Hexplore

With Hexplore, I-Motion has designed a role-playing game for Diablo fans that has left out much of which made Blizzard’s game so thrilling. In Diablo, for example, combat is so challenging that the player’s character is often killed. In Hexplore, combat is so easy that characters seldom die – a useful move for players who are new to this kind of game, but hardly the stuff for die-hard Diablo fans. Hexplore does get it right in some areas, with plenty of story, plenty of characters to talk to, and good graphics, music, sounds, puzzles, monsters and environments. The game is primarily mouse-driven, with movement and combat that resembles Warcraft II.

9You begin the game as Mac Bride, but soon are able to add an archer, a warrior and a spell-casting mage to your party. Even better, in co-op multiplayer 2-4 players can take on these roles and play and chat together, with gameplay being essentially the same as in the single-player game. Each level consists of a variety of maps to explore, monsters to kill and puzzles to solve. You may only begin a new chapter by discovering its entrance in the previous chapter. Travel is effortless with teleports available everywhere. There are also an abundant number of healing and life potions available, as well as healing fountains.
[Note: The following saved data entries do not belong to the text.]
Simulation summary

As1 C2 P1 Te1, atomically thin sheet
functional: MACE-MPA-0 (machine-learned potential)
enthalpy of mixing from the two-dimensional end members C₂As₂Te and C₂P₂Te of the same structure type: -11.03 meV/atom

Simulation summary

With r2SCAN, we obtain for orthorhombic IrRhW$_{2}$ (Pmmm) a colour CIELAB (L*) of 83, a colour CIELAB (a*) of -3, a colour CIELAB (b*) of 1 and a colour CIELAB (C*) of 4. With r2SCAN, we obtain for orthorhombic Ga$_{4}$La (Imma) a colour CIELAB (L*) of 88, a colour CIELAB (a*) of -1, a colour CIELAB (b*) of 3 and a colour CIELAB (C*) of 3. Calculations on monoclinic In$_{2}$Au$_{5}$ (C2/m) with r2SCAN yield a colour CIELAB (L*) of 91, a colour CIELAB (a*) of -1, a colour CIELAB (b*) of 3 and a colour CIELAB (C*) of 3. Calculations on Ti3SnN2 (P63/mmc) with r2SCAN yield a colour CIELAB (L*) of 82, a colour CIELAB (a*) of -2, a colour CIELAB (b*) of 9 and a colour CIELAB (C*) of 9. Calculations on orthorhombic Au$_{3}$Pd$_{4}$Y (Pmma) with r2SCAN yield a colour CIELAB (L*) of 78, a colour CIELAB (a*) of 1, a colour CIELAB (b*) of 4 and a colour CIELAB (C*) of 4. Calculations on Hf3MoC4 (R-3m) with r2SCAN yield a colour CIELAB (L*) of 72, a colour CIELAB (a*) of 4, a colour CIELAB (b*) of 6 and a colour CIELAB (C*) of 7. With r2SCAN, we obtain for orthorhombic Ga$_{5}$Ca$_{3}$ (Cmcm) a colour CIELAB (L*) of 80, a colour CIELAB (a*) of 3, a colour CIELAB (b*) of -4 and a colour CIELAB (C*) of 5. Calculations on orthorhombic Zn$_{8}$PdNi$_{2}$ (Cmmm) with r2SCAN yield a colour CIELAB (L*) of 79, a colour CIELAB (a*) of 8, a colour CIELAB (b*) of 5 and a colour CIELAB (C*) of 9.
DFT results

Task: estimate the r2SCAN result for ordered Cd<sub>0.4</sub>Hg<sub>0.4</sub>Zn<sub>0.2</sub>S<sub>0.2</sub>Te<sub>0.8</sub> [Cm, monoclinic].
Answer: electron effective mass 0.05 electron masses

Task: estimate the PBEsol result for ordered Al<sub>0.5</sub>In<sub>1.5</sub>S<sub>2</sub>Se [Cm, monoclinic].
Answer: electron effective mass 0.26 electron masses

Calculated properties

Sn$_5$InNi$_2$Sr$_2$ (space group No. 38)
functional: HSE06
remark: doubtful
formation energy referenced to the I4mm phases of SrNiSn$_3$ and SrNiIn$_3$: -13.10 meV per atom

Crystal, Symmetry, Method, Remark, Result
Sc₄Y, I4/mmm, r2SCAN, -, compression modulus 49 GPa
TlBaS₆I, P6̄m2, r2SCAN, without LO-TO splitting, maximum zone-center phonon frequency (no LO-TO splitting) 643 cm-1
Ti₃TaSi₂Ge₂, Pm, r2SCAN, -, electronic density of states near the Fermi level (within about 0.2 eV) 0.516 states/eV per atom
Ga₃AgBa, I4̄m2, AM05, -, mean atomic volume 22 A^3/atom
AlIn₅P₄Sb₂, P3m1, PET-OMat-S (machine-learned potential), -, lowest zone-centre optic mode frequency (negative when imaginary) 24.24 cm-1
SrBa₂O₃, Immm, mBJ, -, m_e* 0.60 m₀
PtRu₂Nb, P4/mmm, PBEsol, -, mean atomic volume 15 A^3/atom
Zn₄PbSSe₄, I4̄m2, PET-OMAD-S+D3(BJ) (machine-learned potential), -, mean atomic volume 23 A^3/atom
Simulation summary

crystal, case, theory, remark, quadrupole coupling C_Q of ¹⁷O [MHz]
low-density amorphous structure of InGaZnO4 at 4.75 grams per cubic centimetre, "O atom (bonded to 1 In, 1 Ga and 1 Zn; to 2 In, 1 Ga and 1 Zn without the defect; 3.45 Å from the defect) at an O vacancy (charge +2; the missing O was bonded to 3 In and 1 Ga; nearest metals In at 2.4 Å, In at 2.6 Å, Ga at 2.7 Å, In at 3.0 Å and Zn at 3.6 Å)", HSE06 on r2SCAN geometries, "such values missed their lab check; a learned potential made the glass; the structure isn't a minimum in HSE06; includes a lasting rearrangement of the glass; the sign means little, as η is near 1", 5.04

SevenNet-0 (machine-learned potential) predicts that monoclinic NaCo5O3F5 in Cm, No. 8 (remark: not the ground state) has an arithmetic mean of the Voigt and Reuss shear moduli of 20.90 GPa and a Young's modulus (Voigt–Reuss–Hill average) of 57.52 GPa.
PBEsol predicts that tetragonal HfSnSe4 in I41/a, No. 88 has an energy relative to the R-3m phase of -74.38 meV per atom.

Unfortunately, the game does have one giant flaw – it uses a half-assed experience system, so the way you earn XP by clobbering hordes of monsters is very awkward. During any of the game’s ten levels, your characters may collect experience points by walking into the sparkling stars left behind by dead monsters. However, characters that have already filled their experience bars are prevented from collecting any more. When all four characters have maxed their experience bars in a level, dead monsters no longer even leave stars-making further combat nearly pointless.

Another disappointment is that Hexplore (unlike Diablo) doesn’t allow for any shopping. Occasionally you can find a bag of coins to trade for an item, but there is little gold in the game and no opportunity to buy and sell weapons, armor or magic. Finally, characters may find and wear armor, but for some unknown reason, armor disappears. Perhaps it just wears out, but there’s no useful signifier in this regard, like a durability stat. Outside of these deficiencies, the game is a laudable effort. The interface has been thoughtfully designed. Players can easily control and move a single character or all four of them at the same time with a single click of a mouse, and the movements feel responsive.

12_1Hexplore is also a bit akin to Nox in that it offers more puzzles than the original Diablo ever did. They’re pretty simple to solve, fortunately. To open the game’s many doors, you must first look for a key. Other doors may open when the warrior uses his strength to manipulate a wall switch, the adventurer manipulates another and the mage reads a wall incantation. Some times all four characters have to almost simultaneously step on four different pressure plates in a room. Others puzzles involve triggers that reveal invisible bridges necessary to cross water.

In many ways, Hexplore is a decent game, but one can’t help but feel that it is just short of being great. With the addition of a more thoughtful experience system, a difficulty slider and better focus on inventory management and trade, it would have been much more fun.